Many Latin American prelates, most famously Dom Helder Camaro of Brazil and the martyred Archbishop Oscar Romaro of El Salvador, spoke out in the 1970s and 1980s against military dictatorships, death squads and torture. The new Pope Francis was not one of them.

Cardinal Jorge Mario Bergoglio
[Jorge Mario] Bergoglio was the head of the Jesuits in Argentina during the military dictatorship of 1976-1983, during which the military murdered upwards of 30,000 people (as well as kidnapping hundreds of children whose parents the regime had tortured and murdered). Unlike Catholic officials in neighboring Chile and Brazil, where priests, bishops, and even cardinals spoke out against human rights abuses and defended victims of abuses, in Argentina, the Catholic Church was openly complicit in the military regime’s repression.
Bergoglio was not exempt from this involvement: military officers have testified that Bergoglio helped the Argentine military regime hide political prisoners when human rights activists visited the country. And Bergoglio himself had to testify regarding the kidnapping of two priests who he stripped of their religious licenses shortly before they were kidnapped and tortured.
This isn’t just a case of Bergoglio being a member of an institution that supported a brutal regime; it’s a case of Bergoglio himself having ties, direct and indirect, to that very regime. For those who hoped for a Pope who might represent a more welcoming and open path for the Catholic Church, the selection of Bergoglio has to be a let-down.
via Americas South and North.
In November 2005, Cardinal Bergoglio was elected head of the Argentine Conference of Bishops for a three-year term, which was renewed in 2008. At the time he was chosen, the Argentine church was dealing with a notorious political scandal, that of the Rev. Christian von Wernich, a former chaplain of the Buenos Aires police who had been accused of aiding in the questioning, torture and death of political prisoners.

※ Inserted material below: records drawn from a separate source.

CaMnCl4 in I41/amd
functional: ML-r²SCAN+U+rVV10
CBM effective mass: 3 m0

Ra2AcNbO6 in C2/m
functional: ML-DFT (r2SCAN)
CBM effective mass: 0.8 m0

MgCd2P2 in P-3m1
functional: ML-r²SCAN+rVV10
CBM effective mass: 0.15 m0

Sr4Zr2TiTeSe9 in P-1
functional: ML-r²SCAN+rVV10
CBM effective mass: 0.8 m0

Pb3Zr2TiO12 in P2/c
functional: ML-r²SCAN+rVV10
CBM effective mass: 0.5 m0

KRbNa7Hf8Tl7Cl48 in P3
functional: ML-r²SCAN+rVV10
CBM effective mass: 10 m0

SrAlSiH in P3m1
functional: ML-DFT (r2SCAN)
CBM effective mass: 0.4 m0

K2AcYO4 in P21/c
functional: ML-DFT (r2SCAN)
CBM effective mass: 0.5 m0

ZrO(NO2)2 in P21/m
functional: ML-r²SCAN+rVV10
CBM effective mass: 4 m0

Y2GeO4(CO3) in P-1
functional: ML-DFT (r2SCAN)
CBM effective mass: 0.7 m0

BaNi2Sn2O7 in I4/mmm
functional: ML-r²SCAN+U
CBM effective mass: 0.3 m0

strontium hexafluoroaurate(V) (SrAu2F12) in P-4m2
functional: ML-r²SCAN+rVV10
CBM effective mass: 1.8 m0

LiRaMgSiN3 in P-1
functional: ML-DFT (r2SCAN)
CBM effective mass: 0.6 m0

TlLiFe2Br8 in P-3
functional: ML-r²SCAN+U+rVV10
CBM effective mass: 22 m0

SrAlSnH in P3m1
functional: ML-DFT (r2SCAN)
CBM effective mass: 0.3 m0

ordered SrBr1.6Cl0.4 in P4/n
functional: ML-r²SCAN+rVV10
CBM effective mass: 0.5 m0

RbBaPuO4 in I4mm
functional: ML-r²SCAN+U
CBM effective mass: 10 m0

C5H12ClVO2 in P21
functional: ML-r²SCAN+rVV10
CBM effective mass: 25 m0

K2SrPuO4 in P2/m
functional: ML-HSE06 with spin-orbit coupling where it matters, over all directions
CBM effective mass: 7 m0

C14H9BrF2O2S in P-1
functional: ML-r²SCAN+rVV10
CBM effective mass: 7 m0

CsPtAtO6 in P312
functional: ML-DFT (r2SCAN)
CBM effective mass: 2.2 m0

Pd3(Te2O5)(TeO3)Br2 in Pnma
functional: ML-DFT (r2SCAN)
CBM effective mass: 1.8 m0

RbKCdF4 in I4mm
functional: ML-DFT (r2SCAN)
CBM effective mass: 0.5 m0

AgCd2GaTe4 in I-42m
functional: ML-HSE06 with spin-orbit coupling where it matters, over all directions
CBM effective mass: 0.10 m0

BiSiBO5 in P-1
functional: ML-DFT (r2SCAN)
CBM effective mass: 1.6 m0

Sb5Se2S3F5 in Ima2
functional: ML-DFT (r2SCAN)
CBM effective mass: 0.6 m0

Cs6IBr5 in C2/m
functional: ML-r²SCAN+rVV10
CBM effective mass: 0.4 m0

MnInCrO4 in Imma
functional: ML-r²SCAN+U
CBM effective mass: 0.4 m0

skutterudite Co2Ge3Se3
functional: ML-DFT (r2SCAN)
CBM effective mass: 1.7 m0

Na2PdSeS in Cmc21
functional: ML-DFT (r2SCAN)
CBM effective mass: 0.6 m0

KY(SeO4)2 in I-4
functional: ML-DFT (r2SCAN)
CBM effective mass: 0.6 m0

HgMn6O13 in P-1
functional: ML-r²SCAN+U
CBM effective mass: 3 m0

The church authorities had spirited Father von Wernich out of the country and placed him in a parish in Chile under a false name, but he was eventually brought back to Argentina and put on trial. In 2007, he was found guilty on seven counts of complicity in homicide, more than 40 counts of kidnapping and more than 30 of torture, and was sentenced to life imprisonment.
Father von Wernich was allowed to continue to celebrate Mass in prison, and in 2010 a church official said that “at the appropriate time, von Wernich’s situation will have to be resolved in accordance with canonical law.” But Cardinal Bergoglio never issued a formal apology on behalf of the church, or commented directly on the case, and during his tenure the bishops’ conference was similarly silent.
via NYTimes.com.
I never was bothered by the fact Pope Benedict XVI was a member of the Hitler Youth as a teenager. He was a boy and too young to know better, he never personally participated in Nazi atrocities and he never supported or showed sympathy for Naziism as an adult. Cardinal Bergoglio was an adult when he supported the fascist Argentine military junta, and, so far as I know, he never expressed regrets. (If I am wrong on this point, I would be grateful for better information).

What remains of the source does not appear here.